If I’m away from it for very long, I start longing to get back into action.

But it is work. Even if everyone I know seems to think I’m on permanent vacation (and I encourage the image by making cracks about being on early retirement), there is a need for me to sit down almost every day and focus on a story and write pages.

Five pages a day.

Thirty to forty pages per week.

Probably about 1,500 pages per year.

Year in and year out.

When I’m not writing, I’m often thinking about it. Toying with plot ideas. Keeping my eyes open for unusual characters, places, and situations that I might use in a novel or short story.

Even when I’m on trips, I’m constantly on the lookout for fresh material.

The “permanent vacation” is no vacation at all. I’m a full-time writer. No matter where I am or what I’m doing, I’m always on the job.

But I’m doing what I want to do.

In spite of all the drawbacks, the writer’s life is a great life. If you can manage to pull it off. And I believe that anyone can. All it takes is desire, persistence, guts, and a little bit of luck.

My 10 Favorite Vampire Novels Written By Others

1. Dracula - Bram Stoker

2. Fevre Dream - George R. R. Martin

3. I Am Legend - Richard Matheson

4. Interview with the Vampire - Anne Rice

5. The Keep - F. Paul Wilson

6. Live Girls - Ray Garton

7. Necroscope - Brian Lumley

8. Progengy of the Adder - Leslie H. Whitten

9. Salem’s Lot - Stephen King

10. They Thirst - Robert R. McCammon

My Books

HITCHCOCK DIDN’T GET AROUND TO MAKING A FILM BASED ON THE Cellar. In spite of that, I used to suspect that, no matter what else I might write, I would be seen as “the guy who wrote The Cellar!”

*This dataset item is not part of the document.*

Relaxed surfaces of AgCdInSe3 (Cm)

Miller indices refer to the conventional cell with roughly a = 14.5 Å, b = 4.4 Å, c = 6.2 Å, beta = 115.3°. A slab's termination, or an adsorbate's site, needn't be the most stable one. Unless it was free, the lattice is the bulk crystal's, which may come from another functional.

Robert Bloch wrote Psycho.

Richard Laymon wrote The Cellar.

There are worse fates. It is exciting to know that The Cellar had a major impact on so many readers and writers. Still, it wasn’t exactly thrilling to think that, no matter how many other books I might write, I would always be best known for the first.

At least I’d be in good company. F. Scott Fitzgerald, Thomas Wolfe, Margaret Mitchell and J.D. Salinger, for instance.

At this point, nearly two decades after I wrote The Cellar, I still have people tell me that it’s their favorite book of mine. But it has been followed by nearly thirty other novels.

It is no longer the work most often mentioned by my fans. In fact, nearly every book is mentioned, now and then, as a favorite. At this point, some titles competing with The Cellar for favorite status seem to be The Stake, Funland, and Savage.

In the pages that follow, I will tell you a little about all my books.

THE CELLAR

Having recently written in exhaustive detail about the creation of The Cellar for a limited edition, I won’t rehash the same material here. Instead, perhaps readers of this book would find it interesting to see my first notes for The Cellar. I found them recently. They were typed on my old IBM Executive, single-spaced on six pages of old blue paper. These notes were written for the sole purpose of working out ideas for my new novel, and were never intended for publication.

Except for fixing a few spelling errors and typos, I have changed nothing, omitted nothing. These are my complete notes for the day I started working on The Cellar.

Novel idea May 29, 1977 HOUSE OF THE BEAST

There is an old house either in a small rural town, or maybe in a city like L.A. Better a small town. On a dare, a boy enters it in dead of night. It’s deserted. Nobody had lived there for years. Boy goes in, doesn’t come out. People go looking. Find remains. Kid has been eaten. House searched.

Nobody, nothing alive found. They figure an animal from the hills had been inside house.

What kind of animal? Mountain lion? This happened, perhaps, in distant past.

Maybe story is told by guy who ‘was there originally, one who dared the kid to go inside.

Returns, as adult, to solve the mystery. Finds that the house is still there. Nobody had lived in it since the bit with the kid.

It has been converted into the town historical museum. The Historical society has it open during the day. Nobody there at night. Maybe guard on grounds. Could have scene in which something happens to guard hears something inside, goes to investigate, never seen again.